I watched the much anticipated Kissing Booth 2 last night and let me tell you, this movie/book series is one of the most poorly named things I’ve ever fucking seen. The Kissing Booth is in both movies for a total of maybe 10 minutes? The second movie is two fucking hours and the majority of the plot is about this random ass, off brand Dance Dance Revolution competition.
I’m going to be completely honest and say that I don’t really remember the majority of the plot of the first movie. I should’ve probably rewatched it before diving into the second one, but based on how fucking TERRIBLE the second one is, I can’t imagine I could’ve sat through both movies. The one thing I do remember is that the plot is not focused on the actual kissing booth whatsoever. It shows up at the end, briefly.
I think we have to take into account the fact that this book, yes the movie was a book first, was written by a 15 year old girl. FIFTEEN YEARS OLD. No fucking wonder this shit was so cheesy and weird!! It’s a fanficiton without being a fanfiction.
I genuinely don’t know if I would have such a problem with this movie if it was called literally anything else. I really think this girl should’ve ran with the list of rules Elle and Lee have or the god damn off brand DDR thing they’re obsessed with. Both the list and DDR have much much MUCH bigger plot points than the fucking Kissing Booth that doesn’t show up until the end of the movie. Can you tell I’m annoyed by this fact.
Here’s a list of alternative titles for the Kissing Booth – please keep in mind that I’m terrible at coming up with titles, you know this based on my fucking blog:
- Dance Dance Mania
- The List
- Bestie Rules
- The Bestie Rules
- Best Friend Rules
- Rules of Friendship
- The Movie Where A Teeny Tiny Girl Dates a Giant Himbo Of A Man And He Has To Pick Her Up To Kiss Her And He Makes Her Look So Incredibly Small
- Jacob Elordi is 6’5″ In Case You Forgot
- My Best Friends Brother
- Forbidden Love
Quite literally any of these would have been better titles.

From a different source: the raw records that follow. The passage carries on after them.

Calculated properties

## YPt₂Ni₃ (P6/mmm, #191)
hybrid DFT (HSE06) results
calculated band gap E_g: 0.00 eV

## Sc₅Pd₄Al, (101) surface slab, about 10 Å thick ({510} on the underlying cubic axes)
hybrid DFT (HSE06) results
calculated band gap E_g: 0.00 eV

## Hf₄AlP(1 0 0) slab (I422, #97), 13.1 Å film
hybrid DFT (HSE06) results
calculated band gap E_g: 0.00 eV

## PtPd3Te5Se3 (P1)
rev-vdW-DF2 results
calculated band gap E_g: 0.00 eV

## SrCuGaN (P4/nmm, #129)
OFR2 results
calculated band gap E_g: 0.00 eV

## Ta₂Co₃Sn(101̄0) slab (P6₃/mmc, #194), 4.3 Å film
r²SCAN+rVV10 results
calculated band gap E_g: 0.00 eV

## RhPtGe₂(0 1 0) slab (Pmn2₁, #31), 16.6 Å film
HSE03 results
calculated band gap E_g: 0.00 eV

## Sc₄HfN₄(101̄1) slab (R3̄m, #166), 8.2 Å film
HSE03 results
calculated band gap E_g: 0.00 eV

## Ag₇Al (I4/mmm, #139)
r²SCAN+SOC results
calculated band gap E_g: 0.00 eV

## Zr₄Co₃Rh₃Ni₆ (Fmmm, #69)
PBEsol+DMFT results
calculated band gap E_g: 0.00 eV

## BaMgAuGa₂ (Imm2, #44)
MS-PBEl results
calculated band gap E_g: 0.00 eV

## Sc4SiGe3O14 (P1)
hybrid DFT (HSE06) results
calculated band gap E_g: 6.33 eV

## CoNiCu₃ (R3m, #160)
DFT (PBEsol) results
calculated band gap E_g: 0.00 eV

## BaSe (Pm-3m)
WC results
calculated band gap E_g: 1.16 eV
experiment: BaSe (NaCl type, Fm-3m): band gap = 3.42 eV (single crystal, 2 K, indirect, X conduction band to Γ valence band)

## Hg₄Zn₂Se₃Te₂S (Cm, #8)
hybrid DFT (HSE06) results
calculated band gap E_g: 0.00 eV

## Pt2PdGe (C2/m)
HISS+SOC results
calculated band gap E_g: 0.00 eV

## Ba₂Sr₆Mg (Immm, #71)
AM05 results
calculated band gap E_g: 0.00 eV

## Rb₂VSe₅(0 0 1) slab (C2, #5), 9.8 Å film
hybrid DFT (HSE06) results
remark: not the ground state; doubtful: the cell isn't fully relaxed
calculated band gap E_g: 0.87 eV

## Nb3SeS (Cmcm)
MS2 results
calculated band gap E_g: 0.00 eV

## Ba₂Rh (P3̄m1, #164)
hybrid DFT (HSE06) results
calculated band gap E_g: 0.00 eV

## K₂CdSiTe₄, (100) surface slab, about 13 Å thick (on the ordered crystal's own axes), with S for the outermost Te
DFT (LDA) results
calculated band gap E_g: 1.60 eV

## Cu₂GeSeTe₂ (Imm2, #44)
HSE12s results
calculated band gap E_g: 0.00 eV

## KTlO₂(112̄0) slab (R3̄m, #166), 3.4 Å film
hybrid DFT (HSE06) results
calculated band gap E_g: 2.93 eV

## PrRh2Si2 (I4/mmm)
HSE12s results
calculated band gap E_g: 0.00 eV
experiment: band gap = 0 eV (a metal, no gap)

## K2Fe2AlGaH12 (C2)
hybrid DFT (HSE06) results
calculated band gap E_g: 3.53 eV

## Co₂Pt₂Ni₃(1 0 0) slab (C2/m, #12), 8.0 Å film
PBEsol+DMFT results
calculated band gap E_g: 0.00 eV

## Cr2Te2BrI (Pmm2), sheet, 2 layers
HSE06+D3(BJ) results
calculated band gap E_g: 0.00 eV

## Mn6FeCo5 (Immm), (001) surface, 5.9 Å film
DFT (r2SCAN) results
calculated band gap E_g: 0.00 eV

## Pb5S3SeTe (Imm2), (100) surface, 8.5 Å film
HISS+SOC results
calculated band gap E_g: 0.82 eV

## VNbO4 (Cmm2)
r²SCAN+SOC results
calculated band gap E_g: 0.00 eV

## AgAl(1 0 0) slab (P4/nmm, #129), 8.6 Å film
DFT (r2SCAN) results
calculated band gap E_g: 0.00 eV

## Na₅InO₄(0 1 0) slab (Pmmn, #59), 3.8 Å film
hybrid DFT (HSE06) results
calculated band gap E_g: 2.00 eV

While we’re here I just want to thirst over Jacob Elordi’s size for a moment. The man is 6’5″. And he’s not a lanky and small 6’5″, he’s a thicc and huge 6’5″ and it makes me want to cry. His hands are huge, his thighs are huge, his arms are huge, his legs are huge, his chest is huge, his *redacted* is probably huge. He is always cast with such tiny women.
THIS is the height difference I deserve. Although that would put them at like 6’10 probably so I guess I’ll just make my way to the bubble.
Sorry for that little tangent there. It needed to happen. Thanks for listening. Beth Reekles, if you’re reading this, please reconsider the titles of your books. The potential is so there.